Kapála kuhare jihvá, pravesitá viparítagá, Bhruvorantargatá drishtir, mudrá-bhavati khecarí.

[5] This passage contradicts the belief of his rising and sleeping by turns at the end of each kalpa of the creation and dissolution of the world, as well as the popular faith of Hari’s, sayana and Utthána at the opposite tropics.

[6] The pre-existent substratum is the Noumenon underlying all phenomena. It is the support of qualities, and something in which all accidents inhere. Berkeley.

[7] It contradicts the well known axiom of Locke, that, “it is impossible for the same thing to be and not be at the same time.”

[8] The unknown substance is the known cause, a spiritual substance—God. Berkeley.

[9] The venerable Vasishtha would not raise question “where is the shadow of a shadow?” (prativimbasya prativambam kutak), had he known the discoveries of the modern science of Optics, and the achievements of photography and phonography, the refractions of prismatic lens and the vibrations of musical wires.

[10] The gods Brahma, Vishnu, Siva, Sun, Indra and all others, are assimilated into the Supreme Spirit in their state of rest.

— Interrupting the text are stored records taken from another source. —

O 2.368 7.48 3.69
Si 9.028 9.52 3.806
H 1.724 0.597 3.857
C 9.123 7.722 4.226
H 8.092 7.35 4.309
H 0.475 11.894 4.514
Si 4.584 0.54 4.615
H 0.428 2.865 4.59
O 4.156 2.109 4.667
C 11.123 2.645 4.72
H 4.988 6.782 4.712
Si 4.693 3.612 4.803
O 6.322 3.599 4.828
H 7.034 0.778 4.878
Si 10.144 4.194 4.913
O 9.617 10.432 5.015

He is beyond all attribute and out of the sphere of the universe, and is of the form of an immutable Intellect.

[11] The living soul is the creative spirit of God, represented by the divine hypostasis of Hiranyagarbha or Demiurgus, which is dependent on the Supreme spirit.

[12] Tanmátra or tat-mátra might be rendered from its affinity as “that matter,” but the idealistic theory of vedánta being opposed to that of the materialistic, it expresses only the idea and not the matter.